Hello,
Here are some critical bugs I found on GEMS EETM. I made sure that the
solutions to these bugs made EETM more stable by running the GEMS simulation on
STAMP benchmarks.
I thought HTM researchers might be interested about these.
Bug #1:
Not including the thread id to tm_trap_handler function call.
Related Files and Code:
// microbenchmarks/transactional/common/transaction.c
void tm_trap_handler(int threadID){
...
}
...
void transaction_manager_stub(int dummy){
...
BEGIN_ESCAPE
asm volatile( \
"call %1\n" \
"mov %%g2, %%O0\n" \
"mov %%g3, %0\n" \
:"=r"(restart)
:"r"(&tm_trap_handler)
:"%o0", "%o7"
);
...
}
Reason:
The GCC inline assembly used on transaction_manager_stub() function
does not
correctly include the thread id (register g2 sent from GEMS) value to
tm_trap_handler function.
Solution:
The second assembly line of "mov %%g2, %%o0\n" should be
moved before the "call %1\n" line.
Bug #2:
Software abort trap handler unrolling the trap handler's stack space.
Reason:
Eager VM logs thread's stack space and it becomes trouble when log
unrolling takes place on abort trap handler's
own stack space.
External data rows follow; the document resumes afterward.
Relaxed surfaces of VRhP (Pnma)

Miller indices refer to the conventional cell with roughly a = 6.0 Å, b = 3.8 Å, c = 7.0 Å. A slab's termination, or an adsorbate's site, needn't be the most stable one. Unless it was free, the lattice is the bulk crystal's, which may come from another functional.

A (210) slab (16 P, 16 Rh and 16 V atoms), relaxed in RPBE:
48
Lattice="7.0562 0 0 0 9.6917 0 0 0 22.8914" pbc="T T F"
P 2.723 2.142 7.32
P 0.805 6.988 7.32
V 1.329 4.485 7.622
V 2.199 9.331 7.622
Rh 0.471 1.776 7.826
Rh 3.057 6.622 7.826
Rh 3.983 4.022 8.007
Rh 6.602 8.868 8.007
V 4.726 1.286 8.427
P 6.213 3.65 8.375
V 5.859 6.132 8.427
P 4.371 8.496 8.375
P 0.82 0.247 9.648
P 2.708 5.093 9.648
V 2.321 2.551 9.793
V 1.207 7.396 9.793
Rh 0.483 4.657 10.184
Rh 3.045 9.503 10.184
Rh 6.598 2.087 10.365
Rh 3.987 6.933 10.364
V 4.749 4.211 10.679
V 5.835 9.057 10.679
P 4.373 1.678 10.867
P 6.211 6.524 10.867
P 0.845 3.168 12.024
P 2.683 8.014 12.024
V 1.221 0.635 12.212
V 2.307 5.481 12.212
Rh 3.07 2.759 12.527
Rh 0.458 7.605 12.527
Rh 4.011 0.189 12.708
Rh 6.573 5.035 12.708
V 5.849 2.295 13.098
V 4.735 7.141 13.098
P 4.348 4.599 13.243
P 6.236 9.445 13.243
P 2.685 1.196 14.517
V 1.198 3.559 14.464
P 0.843 6.041 14.517
V 2.331 8.405 14.464
Rh 0.454 0.824 14.885
Rh 3.074 5.669 14.884
Rh 3.999 3.07 15.065
Rh 6.585 7.916 15.065
V 4.857 0.36 15.269
V 5.727 5.206 15.269
P 6.251 2.704 15.571
P 4.333 7.549 15.571

A (210) slab with H added as an adsorbate (1 H, 16 P, 16 Rh and 16 V atoms, net moment 0.1 μB), relaxed in RPBE with the first 28 atoms held:
49
Lattice="7.0562 0 0 0 9.6917 0 0 0 22.8914" pbc="T T F"
P 2.723 2.142 6.07
P 0.805 6.988 6.07
V 1.329 4.485 6.372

It will overwrite itself with log data and trap
handler will act almost randomly.
Randomly writing other log's data or using random memory section as
log may happen.
Steps leading to an error:
1. A transaction enters a function and writes some data to heap
and stack.
2. The data gets written to the stack, heap and the log.
3. The transaction exits the function and stack pointer
shrinks.
4. The transaction gets aborted due to conflict in heap area.
5. The software abort trap handler starts log unrolling from
the shrunken stack pointer.
6. The undo log space and the stack space for the trap handler
collides.
7. Trap handler unrolls the log and overwrites itself.
8. Corruption in trap handler's stack space cause random log
unrolling.
9. System goes haywire.
Solution:
1. Take stack pointer just before starting trap handling.
2. Ignore undo log when the target data is pointed at the trap
handler's stack area.
We can figure this out if the target address
is between the current and old stack pointer.
Related Files and Code:
// ruby/microbenchmarks/transactional/common/transaction.c
void tm_unroll_log_entry(unsigned int* entry){
int k;
unsigned int *address = (unsigned int *) (*(entry+16)
& ADDRESS_MASK);
for (k = 0; k < 16; k++){
// NOTE: This should be the place for
checking writing to itself.
unsigned int data = "" + k);
*address = data;
address++;
}
}
Bug #3:
Not aborting the transaction when there is a conflict with non-TM or
escape action.
Reason:
Due to 16 words cache granularity there is a possiblity of false
conflict between a transaction
and non-transactional code. Current GEMS version just allow non-TM
code to read the transactionally isolated line.
Steps leading to an error:
Step 1: thread 1's transaction trA writes x
Step 2: thread 2's non-transactional code reads y.
Unfortunately word x
and word y shares the same cache line.
Step 3: thread 1 allows thread 2's read request.
Step 4: thread 2 starts a new transaction trB.
Step 5: trB reads line x, but does not report to L2 because it's in
shared state.
It gets a simple line
hit. Therefore trA is unaware of conflict.
Step 6: trA aborts
Step 7: trB writes z = x + y and commits. word z is on a different
cache.
Solution:
When a non-TM read/write request comes and there is a hit on
write-set perfect filter to a TM thread,
the transaction searches from the front for old log value and send it
to the requestor instead
of sending the value from L1 cache.
After sending out the old value, the transaction removes the
conflicted address from
the undo log and the write set. The transaction aborts.
Note: This sending out the old value and removing the conflicted
address from the undo log
and the write set is important
because we don't want to overwrite later what non-TM
might have written at the time of
conflict. Also note that this sending out the old
log value has been practiced on
STM compilers, too.
Related Files and Code:
// ruby/protocols/MESI_CMP_filter_directory-L1cache.sm
transition(M, Fwd_GETX, I)
{
d_sendDataToRequestor;
l_popRequestQueue;
}
transition(M, Inv, I)
{
f_sendDataToL2;
l_popRequestQueue;
}
- Byong-Wu Chong